The recent launch of Facebook Places has ignited a fair bit of debate over personal location privacy. The technology (gps tagging) is nothing new, and we already see it built-in to a huge variety of apps and websites. Whilst Foursquare is the No.1 site dedicated to sharing your location, many others have the feature built-in as features of their service. Think Flickr, YouTube, Twitter, Audioboo, Runkeeper.
So why the fuss over Facebook places? Aside from the fact that this has the potential to be the biggest getotagged social community to date, it’s the way in which it’s been done: rather than making this an opt-in service, it’s opt-out, meaning that if you don’t change your default Places privacy settings others will have the ability to tag your location at any time without you knowing.
Personally, I don’t like the idea of friends being able to broadcast my location to the world at any time without my knowing. Aside from the burglary aspect (more of a concern in the UK and US I’d imagine), there’s the fact that it infringes upon your freedom to choose what you do with you time. In a place like Tokyo with 101 events going on each night, there are times when you have to choose between going to A or B.

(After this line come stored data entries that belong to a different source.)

Computed values

compound, symmetry, system, method, remark, result, experiment
LaAuGa2, "R-3m, rhombohedral", (0001) plane strained biaxially by -3%, PET-MAD-S 1.6 (machine-learned potential), -, lowest q = 0 optical phonon frequency ν_opt (minus sign if imaginary) 79.60 cm-1, -
K2FeGeTe4, "I-42m, tetragonal", [001] axis strained uniaxially by -1%, PBEsol, -, lowest q = 0 optical phonon frequency ν_opt (minus sign if imaginary) 42.39 cm-1, -
FePdCu2, "P4mm, tetragonal", -, HSE06, "doubtful: the run may have ended in a false, metastable or unconverged electronic or spin state", lowest q = 0 optical phonon frequency ν_opt (minus sign if imaginary) -27.13 cm-1, -
Cu2GeTe3, "P31m, trigonal", -, PBEsol, "metallic, and in good metals electrons carry most of the heat; the lattice part leaves out scattering by electrons, so may be too high", "lowest q = 0 optical phonon frequency ν_opt (minus sign if imaginary) 33.96 cm-1; average lattice thermal conductivity at 300 K 1.599 W/mK; lattice thermal conductivity κ_⊥ (normal to c) at 300 K 1.490 W/mK; lattice thermal conductivity in the c direction at 300 K 1.816 W/mK; isotopically pure lattice thermal conductivity κ_pure at 300 K, averaged over x, y and z 1.609 W/mK", "Cu2GeTe3 (phase not stated): thermal conductivity = 13 W/(m K) (polycrystal, 298 K), thermal conductivity = 13 W/(m K) (sample with excess Te)"
SnGeTiO6, P312, -, revPBE0, -, lowest q = 0 optical phonon frequency ν_opt (minus sign if imaginary) 111.3 cm-1, -
CdSn3O4, Amm2, +2% biaxial strain in the (001) plane, HSE06+D3(BJ), -, lowest q = 0 optical phonon frequency ν_opt (minus sign if imaginary) 76.90 cm-1, -
ZrNiSi4, "R-3m, rhombohedral", -, PBEsol, -, lowest q = 0 optical phonon frequency ν_opt (minus sign if imaginary) 129.9 cm-1; phonon-limited basal-plane resistivity at 300 K 40.98 μΩ cm; e-ph resistivity at 300 K (I ∥ c) 16.45 μΩ cm; electron-phonon coupling constant λ 0.235; conduction-electron mean free path at 300 K 10.36 nm, -
CsAg2RhCl6, "R-3, rhombohedral", -, MACE-MPA-0 (machine-learned potential), -, lowest q = 0 optical phonon frequency ν_opt (minus sign if imaginary) 33.99 cm-1, -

Say for example a pseudo-friend of yours asks to meet you for a drink. You accept the invitation, but shortly afterwards receive an invitation to the party of a lifetime with the one person you’ve been wanting to meet for months and months. What you might do in that situation is tell the pseudo-friend that something’s come up, and ask to postpone.
You then go to the party, meet the person you’ve been wanting to meet for months, go home, sleep.
The next day you get an email from your pseudo-freind – they’re very upset as they can see from your Facebook location history that you were at a party last night – you’d been geotagged by 4 other people without your knowing.
However, this doesn’t have to be a problem – you can just change your Facebook privacy settings so that others can’t check you in.
But, the launch of geotagging on a platform as popular as Facebook does raise some interesting questions about what’s already happening with the geotag services that have been around for some time.
For example, check out this tweet sent by a follower of my friend @papadimitriou.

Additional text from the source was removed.